Freelon was a member of Alpha Phi Alpha Fraternity, Philadelphia Art Teachers Association, Philadelphia Art Week Association, Artists' Equity, Tra Club, Pyramid Club, Society of New Jersey Artists, North Shore Art Association of Gloucester, Massachusetts, American Federation of Arts, and was the first non-white person elected to the Print Club of Philadelphia. He served as an editor and contributor to the literary and art magazine Black Opals. From March 2–16, 1941, the Pyramid Club sponsored the first of its annual invitational art exhibits, 20th Century Negro Contemporary Artists and Memorial Paintings of Henry O. Tanner. Freelon was asked to speak at the inaugural event and discuss the Black artist's role and influence on current events. Formed in 1937, the Pyramid Club provided prominent blacks, excluded from most clubs, opportunities to meet and network.

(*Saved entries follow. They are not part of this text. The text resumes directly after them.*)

{"formula": "underdense amorphous InGaZnO4 of density 5.53 g/cm³", "case": "Ga atom (bonded to 5 O; 3.40 Å from the defect) at an O vacancy holding one H (charge +1; as H on metal; the missing O was bonded to 1 Ga and 2 Zn; nearest metals Zn at 2.1 Å, Ga at 2.2 Å, Zn at 2.5 Å, Zn at 3.3 Å and Ga at 3.8 Å)", "xc": "LAK on r2SCAN geometries", "remark": "such values missed their lab check; a learned potential made the glass; includes a lasting rearrangement of the glass", "⁷¹Ga QCC (C_Q) [MHz]": 12.4}
{"formula": "Ta(NH2)Cl4(ads) → Ta(NH2)Cl3(ads) + Cl(ads) on ε-TaN(10-11) (N termination)", "xc": "harmonic transition-state theory on r2SCAN+rVV10//rev-vdW-DF2", "remark": "the same calculation in rev-vdW-DF2 missed its lab check on barriers; a bond is so stretched that an adsorbate may be little more than its pieces", "200 °C forward rate constant, log10(k/s⁻¹)": 12.0, "300 °C forward rate constant, log10(k/s⁻¹)": 12.1, "400 °C forward rate constant, log10(k/s⁻¹)": 12.1}
{"formula": "amorphous In-Ga oxide (In:Ga = 1:2)", "case": "O atom (bonded to 2 In and 1 Ga; 2.55 Å from the defect) at an O vacancy holding one H (charge -1; as H on metal; the missing O was bonded to 2 In and 2 Ga; nearest metals Ga at 1.9 Å, Ga at 2.4 Å, In at 2.5 Å, In at 2.6 Å and In at 2.7 Å)", "xc": "LAK on r2SCAN geometries", "remark": "such values missed their lab check; a learned potential made the glass; metals trap two of the electrons, and in HSE06 such forms are almost never as stable as charge +1", "C_Q (e²qQ/h) of ¹⁷O [MHz]": 5.05}
{"formula": "the aqueous cleavage of the Si-O bond of Si(OSi(OH)3)(OH)2-OSi(OH)3 (a cluster model of SiO2) by OH⁻", "case": "3 further explicit waters, etchant at 1 mol/L, associative path", "xc": "r2SCAN-D4/SMD//B3LYP-D4", "remark": "this method missed its lab check", "free energy of the pre-reaction complex with respect to the isolated reactants at 25 °C [kJ mol⁻¹]": -51.5, "free energy of TS1 (Si–O formation with H transfer) relative to the isolated reactants at 25 °C [kJ mol⁻¹]": -4.2, "Gibbs free energy of the intermediate (adduct) relative to the separated reactants at 25 °C [kJ mol⁻¹]": -12.2, "Gibbs free energy of TS2 (Si–O bond cleavage) relative to the separated reactants at 25 °C [kJ mol⁻¹]": 6.4, "Gibbs free energy of the product complex relative to the separated reactants at 25 °C [kJ mol⁻¹]": -36.5}
{"formula": "gaseous MoCl4(OtBu)", "case": "name: (tert-butoxo)tetrachloromolybdenum", "xc": "PBE0-D3(BJ)//ωB97X-D3(BJ)", "remark": "not checked against measurements", "IP_vert [eV]": 8.58, "adiabatic IP (cation undergoes rearrangement) [eV]": 8.08, "vertical electron affinity [eV]": 2.36, "EA_ad [eV]": 3.35, "vertical photodetachment energy of the anion [eV]": 3.73}
{"formula": "V_O + 2 H near the a-Al2O3/a-SiO2 interface", "case": "depth in a-Al2O3 = 2.1 Å, relative to interface 1", "xc": "HSE06", "remark": "one site in one model; the passivant doesn't stay bonded at the defect", "total spin moment in charge state +4 [Bohr magnetons]": 0.00}
{"formula": "Y on Hf's site in a stack of monoclinic HfO2(010) between TiN(001) electrodes", "case": "interface 1, 2.8 Å from the electrode's outer plane, site bound to 7 O, 9.4×10¹³ /cm²", "xc": "HSE06", "remark": "one site in one model; only its sign was checked against measurements", "electron Schottky barrier shift (positive if the effective work function rises) [eV]": 0.28}
{"formula": "otherwise H-passivated Si(001)-2×1 surface", "case": "reaction PH2C(CH3)3(g) → PHC(CH3)3* + H* (dissociative adsorption) at the two atoms of one dimer (bare Si and bare Si), 2.36 nm² surface cell", "xc": "RPBE//r2SCAN+rVV10", "remark": "r2SCAN+rVV10 missed its lab check on barriers", "activation barrier relative to the adsorbed state [eV]": 0.47, "TS energy vs. separated reactants [eV]": -0.12, "reverse barrier [eV]": 1.38}
{"formula": "fluorine impurity at the CSL Σ3 (112)[1-10] symmetric tilt boundary in face-centred cubic rhodium", "case": "replacing the least crowded rhodium atom, one solute atom for every 0.71 nm²", "xc": "r²SCAN", "remark": "this method missed its lab check", "E_seg vs. substitutional solute in bulk Rh (E_seg < 0: segregation favored) [eV]": -1.05}
{"formula": "β-Ga2O3", "sg": "C2/m", "case": "As on O's site, charge +2, spin 1/2, on the O site with 3 Ga at a mean 1.91 Å, about C1 symmetry, nucleus: O with 3 Ga at 1.84 to 1.98 Å, 2.96 Å from the atom with the most spin", "xc": "r2SCAN on HSE06 geometries", "remark": "this charge is never the stable one; in a test radical the isotropic part was over 25% off the all-electron value", "a_iso(¹⁷O) [MHz]": -41.3, "oxygen-17 anisotropic hyperfine constant b, defined by A∥ = a + 2b [MHz]": -10.5}
{"formula": "a-Si3N4 with an areal density of 4.3 per nm² for NH2 and 4.3 per nm² for NH", "case": "reaction [C11H19O2]* + Hf(NMe2)4 → NMe2* + [C11H19O2]Hf(NMe2)3 (Hf(NMe2)4 = tetrakis(dimethylamido)hafnium) at a full inhibitor layer of 2,2,6,6-tetramethyl-3,5-heptanedione (enol) (bound by Hthd + NH2* → C11H19O2* + NH3; 1.7 per nm²), less one molecule per cell,, 1.16 nm² periodic slab, gas held at 10 Pa", "xc": "transition-state theory on HSE06-D3(BJ)//r2SCAN+rVV10", "remark": "not checked against measurements; from a constrained structure, not a true saddle; its edge-sharing tetrahedra may be unusually reactive; one patch of a glass that a learned potential made; other bonds change too; the reference layer relaxed to a lower form; the slab has a lower form; with estimated vibrations", "log10 k_fwd (k_fwd in s⁻¹, adsorbed reactant) at 250 °C": -45.6}
{"formula": "H_i in a-In-Ga-Zn-O (In:Ga:Zn = 3:1:1)", "case": "168-atom supercell, sample 1", "xc": "HISS", "remark": "a learned potential made the glass; not checked against measurements", "level depth E_C − ε(+1/-1) with each charge at its own most stable site (charge -1 limited to the hydride form) [eV]": -0.85, "thermodynamic (+1/-1) level measured downwards from the conduction band minimum, with the site optimized separately for each charge state [eV]": -0.30}
{"formula": "tetragonal (P42/nmc) HfO2 with Y on 12.5% of the cation sites, Ti on 6.25% of the cation sites and compensating vacancies on 3.12% of the O sites", "case": "stress-free, one quasi-random Hf26Y4Ti2O62 cell", "xc": "HSE06", "remark": "not checked against measurements; the tetragonal cell is distorted, and is tetragonal only on average", "computed electronic band gap (counting any defect levels) [eV]": 5.07}
{"formula": "H3PO4-promoted hydrolytic cleavage of the Si–O bond of SiF3-OSi(NH2)3 (a cluster representing silicon oxynitride) in water", "case": "plus 3 explicit H2O, etchant conc. 1 M, proceeding associatively on a path other than the lowest found", "xc": "ωB97M-V/SMD//B3LYP-D4", "remark": "this method missed its lab check; rough, as a constrained structure stands in for a saddle", "maximum Gibbs energy rise from the reactants or any minimum to a later transition state at 25 °C [kJ mol⁻¹]": 37.5}
{"formula": "gas-phase reaction AlH(CH3)Cl → Al(CH2)Cl + H2", "xc": "ωB97M-V//PBE0-D3(BJ) in PySCF", "remark": "this method missed its lab check on main-group barriers", "enthalpy barrier at 298 K for one step [kJ mol⁻¹]": 316.2}
{"formula": "amorphous HfO2 with 6.7 OH per nm²", "case": "reaction Hf(NEtMe)4 → HfC12H32N4(H)* (in which the surface's O-H bond parts, with what it took from the surface in brackets; Hf(NEtMe)4 = tetrakis(ethylmethylamido)hafnium) at a full inhibitor layer of aniline (bound by aniline + OH* → C6H6N* + H2O; 4.2 per nm²), less one molecule per cell,, 1.19 nm² cell", "xc": "HSE06-D3(BJ)//r2SCAN+rVV10", "remark": "not checked against measurements; crowded by its periodic images; one patch of a glass that a learned potential made", "activation energy from the adsorbed state [eV]": 0.31}
{"formula": "Al(CH3CH(CH2)CH3)2F(ads) on Al3Ta(110) (Al termination)", "xc": "optB88-vdW//rev-vdW-DF2", "remark": "the same calculation in rev-vdW-DF2 missed its lab check on binding energies", "harmonic ΔG_ads at 200 °C, 10 Pa [eV]": -0.47, "harmonic ΔG_ads at 300 °C, 10 Pa [eV]": -0.16, "harmonic ΔG_ads at 400 °C, 10 Pa [eV]": 0.15}
{"formula": "m-phase Hf0.5Zr0.5O2 (P21/c), Si dopant at 3.12% of cation sites, non-charge-compensated O vacancies at 3.12% of O sites", "case": "unstressed, disorder represented by a single Zr16Hf15SiO62 quasirandom cell", "xc": "r2SCAN+rVV10", "remark": "not checked against measurements", "short lattice constant of the pseudocubic cell [Å]": 5.115, "middle pseudocubic lattice parameter [Å]": 5.202, "longest edge of the pseudocubic cell [Å]": 5.267}
{"formula": "amorphous 1:1:4 indium-gallium-zinc oxide", "case": "Ga atom (bonded to 5 O; 3.67 Å from the defect) at an O vacancy holding one H (charge +1; as H on metal; the missing O was bonded to 1 In and 3 Zn; nearest metals Zn at 1.9 Å, Zn at 1.9 Å, Zn at 1.9 Å, In at 2.4 Å and Zn at 3.4 Å)", "xc": "HSE06 on r2SCAN geometries", "remark": "such values missed their lab check; a learned potential made the glass", "⁷¹Ga QCC (C_Q) [MHz]": -13.3}
{"formula": "splitting of adsorbed SiBrI3 into adsorbed SiBrI2 and one iodine adatom on the silicon-terminated (210) face of TiSi (axis lengths b < c < a)", "xc": "RPBE//rev-vdW-DF2", "remark": "not checked against measurements; an adsorbate has partly split", "ΔE_rxn (species adsorbed separately) [eV]": -0.66}
{"formula": "α-cristobalite SiO2(101) with 4.9 single silanols per nm²", "case": "Ru atom (in C7H9Ru; bonded to 5 C, and to 2 O of the surface) of the adsorbed product of the step O-H* + Ru(EtCp)(dmpd) → O-Ru(EtCp)* + Hdmpd (dmpd = 2,4-dimethylpentadienyl), coverage 0.61 per nm²", "xc": "PBEsol ΔSCF on r2SCAN+rVV10 geometries", "remark": "not checked against measurements; the product may have lower forms; less sure for a transition metal in a compound", "core-level Ru 3d5/2 binding-energy shift (relative to Ru bonded to 10 C in gaseous Ru(EtCp)(dmpd)) [eV]": 0.52}
{"formula": "amorphous HfSiO4", "case": "one H2 molecule, at one cell's bottleneck, in a ring of 2 Hf, 4 Si and 6 O atoms, centred 1.89 Å from the nearest atom of the undisturbed glass, closest contact H to O 2.26 Å", "xc": "r2SCAN+rVV10", "remark": "a learned potential made the glass", "site-to-site jump distance across the barrier [Å]": 5.7, "maximum net displacement of a glass atom in the jump over the barrier [Å]": 0.1, "single-hop migration barrier from the shallower site (coarser settings) [eV]": 0.53, "activation energy for that single hop out of the deeper well (coarser computational settings) [eV]": 0.80}
{"formula": "N2 adsorbed on a bare CoSi2(111) slab with a Si-Co-Si surface trilayer", "case": "associative (non-dissociative) adsorption at 0.91 nm⁻²", "xc": "vdW-DF2", "remark": "not checked against measurements", "adsorbate binding energy E_b (more negative = stronger binding) [eV]": 0.05}
{"formula": "layer-ordered wurtzite AlN with In on 25% of cation sites, filling one basal plane after the next adjacent one", "case": "relaxed lattice, Al36In12N48 simulation cell", "xc": "LDA", "remark": "not checked against measurements", "cell parameter a [Å]": 3.180, "c-axis lattice constant [Å]": 5.189}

Coming of artistic age during the time of the "New Negro", Freelon found himself in aesthetic disagreement with fellow Philadelphian Alain LeRoy Locke, who urged African American artists to take up African themes as the source for their art in The New Negro (NY: Boni, 1925). Freelon "vigorously defended the artist's right to freedom of expression," writing in a 1944 review of James A. Porter's book, Modern Negro Art: In his chapter on the "New Negro" movement, Mr. Porter analyzes that most interesting and fertile period of the late twenties, when opposite schools of thought were attempting to direct the Negro artist into this "African background," or insisting that he be accorded the same freedom of choice as that granted any other artist as regards subject matter and means of expression. The author dispassionately evaluates both theories, and his conclusions are valid and sound. He brands the "African background" theory for what it was: propaganda.
In 1939, he was named "special assistant to Theodore M. Dilliway, director of art in the Philadelphia public schools. Deeply interested in printmaking, Freelon taught etching and lithography at the Philadelphia Museum of Art from 1940 to 1946. In addition to his public-schoolteaching career, Freelon taught classes at the Telford, Pennsylvania, studio he called Windy Crest. Freelon ran for the Pennsylvania state legislature in 1949 on the Progressive Party (the United States, 1948) ticket. He lost. He is best known as a Black Impressionist-style painter during the Harlem Renaissance and as his appointed art supervisor of the Philadelphia School District. Allan Freelon Sr. died at his art studio in Telford, Pennsylvania, on August 6, 1960.
Architect Philip Freelon is his grandson.